Stopping plastic from entering the oceans is still the key
Even if the Ocean Cleanup system works and can stand the forces of the sea, scaling it up to the point that it can remove a significant proportion of plastic will be a massive challenge.
The Cleanup estimates that a full deployment of 60 systems, some larger than the first one, could remove 50% of plastic currently in the Great Pacific Garbage Patch within five years. That depends on everything working perfectly and on continuous funding - two things that are far from guaranteed. And of course, more plastic continues to flow into the water as time goes on.
Designing and building the first system cost about $23 million, though Slat estimates future systems could be built for under $6 million. The Ocean Cleanup plans to make and sell products out of the collected ocean plastic in order to raise money, and the group hopes companies and charities fund and create their own future cleanup arrays.
So far, the project's funding has almost exclusively come from individuals, including big donors like Salesforce founder Marc Benioff and entrepreneur Peter Thiel.
"If we have all the money in the world, that's fantastic, let's do it, but I'm encouraged that that is not the only solution being pursued," said Woglom.
Other existing efforts focus more on stopping plastic from flowing into the ocean altogether.
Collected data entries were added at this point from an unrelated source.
# ML estimates for possibly hypothetical materials

Re2Ge6WO15 (C2), Cl substituting for O (Cl_O) | ML-HSE06 (remark: further charges may be stable) | (0/+1) level relative to the valence band maximum 1.17 eV
CdS (P6_3mc), F substituting for S (F_S) | ML-HSE06 (remark: further charges may be stable) | (0/+1) level relative to the valence band maximum 2.14 eV
BaMg2As2 (P-3m1), Sm on Ba's site | ML-r²SCAN+rVV10 with HSE06 band edges (remark: further charges may be stable; 4f levels left out) | (0/+1) level relative to the valence band maximum 1.64 eV
Cs2KScF6 (P2_1), native F interstitial (F_i) | ML-HSE06 (remark: further charges may be stable) | (0/+1) level relative to the valence band maximum 0.85 eV
LaTaO4 (I4_1/a), antisite Ta on the La sublattice (Ta_La) | ML-r²SCAN with HSE06 band edges (remark: further charges may be stable) | (0/+1) level relative to the valence band maximum 4.92 eV
LaCuHf2N4 (Cmcm), Sc substituting for Cu (Sc_Cu) | ML-r²SCAN with HSE06 band edges (remark: further charges may be stable) | (0/+1) level relative to the valence band maximum 0.98 eV
Al6ZnCd2Se6O6 (Pm), In substituting for Cd (In_Cd) | ML-r²SCAN+rVV10 with HSE06 band edges (remark: further charges may be stable) | (0/+1) level relative to the valence band maximum 2.19 eV
BaLaCuTeS2 (Cmcm), antisite Te on the Ba sublattice (Te_Ba) | ML-r²SCAN with HSE06 band edges (remark: further charges may be stable) | (0/+1) level relative to the valence band maximum 0.29 eV
TiO2 (P42/mnm), interstitial Cu | ML-r²SCAN with HSE06 band edges (remark: further charges may be stable) | (0/+1) level relative to the valence band maximum 3.28 eV
SrY4Si5O17 (P21/m), Y on Sr's site | ML-HSE06 (remark: further charges may be stable) | (0/+1) level relative to the valence band maximum 6.05 eV
Na4TaNb3O12 (P-4), O vacancy | ML-r²SCAN with HSE06 band edges (remark: further charges may be stable) | (0/+1) level relative to the valence band maximum 4.13 eV
BaSr3O4 (Cmmm), Mn on Sr's site | ML-HSE06 (remark: further charges may be stable) | (0/+1) level relative to the valence band maximum 1.80 eV
ErMoO4Cl (C2/m), H at an interstitial site (H_i) | ML-r²SCAN with HSE06 band edges (remark: further charges may be stable; 4f levels left out) | (0/+1) level relative to the valence band maximum 2.56 eV
KAuIn2SeS3 (P3m1), S vacancy (V_S) | ML-DD-RSH-CAM (remark: further charges may be stable) | (0/+1) level relative to the valence band maximum 1.05 eV
Ag2MoS4 (P-42m), native Ag interstitial (Ag_i) | ML-HSE06 (remark: further charges may be stable) | (0/+1) level relative to the valence band maximum 1.05 eV
Li3NbO4 (I-43m), Cr substituting for Li (Cr_Li) | ML-r²SCAN with HSE06 band edges (remark: further charges may be stable) | (0/+1) level relative to the valence band maximum 4.49 eV
RhSnS (P2_1/c), H at an interstitial site (H_i) | ML-DD-RSH-CAM (remark: further charges may be stable) | (0/+1) level relative to the valence band maximum 0.37 eV
chalcopyrite InGaSb2, native In interstitial (In_i) | ML-HSE06 (remark: further charges may be stable) | (0/+1) level relative to the valence band maximum 0.58 eV
Zn2SiO4 (Cmc2_1), O vacancy (V_O) | ML-r²SCAN with HSE06 band edges (remark: further charges may be stable) | (0/+1) level relative to the valence band maximum 2.59 eV
FeTaO4 (Pnna), native O interstitial (O_i) | ML-r²SCAN with HSE06 band edges (remark: further charges may be stable) | (0/+1) level relative to the valence band maximum 1.32 eV
Ce(AsO4)Cl (C2/m), As vacancy (V_As) | ML-HSE06 (remark: further charges may be stable) | (0/+1) level relative to the valence band maximum 1.46 eV
Hg3Si2O7 (I4/mmm), native Hg interstitial (Hg_i) | ML-HSE06 (remark: further charges may be stable) | (0/+1) level relative to the valence band maximum 1.86 eV
ScN (P6_3mc), Mo substituting for Sc (Mo_Sc) | ML-HSE06 (remark: further charges may be stable) | (0/+1) level relative to the valence band maximum 2.49 eV
Sc2S3 (C2/m), Cl substituting for S (Cl_S) | ML-r²SCAN with HSE06 band edges (remark: further charges may be stable) | (0/+1) level relative to the valence band maximum 1.89 eV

The Ocean Conservancy organizes an annual volunteer effort to pick up trash from beaches (the next one is September 15th). In 2017, volunteers collected 9,000 tons of trash. It would take a lot of cleanup arrays to gather a similar quantity.
Some groups also collect garbage at waterways. Baltimore has trash-collecting water wheels that have trapped more than 900 tons of trash in the Inner Harbor since May 2014.
Slat knows that cleaning up the garbage patch is not the only solution to our plastic problem. He also thinks that stopping plastic from getting to the gyres in the first place will require big technological leaps forward.
Right now, Slat believes, we have a chance to take a shot at plastic in the garbage patch itself - something that no one else is trying.
"If we do fail, I think there would be a risk that [a gyre cleanup] will not happen for a very long time," he said.
"Everybody wants there to be one simple thing we can do, and then everybody fights about whether or not their thing is the thing," said Woglom. "And the truth is, that just like climate and just like any global environmental challenge, we're going to have to work across a range of strategies."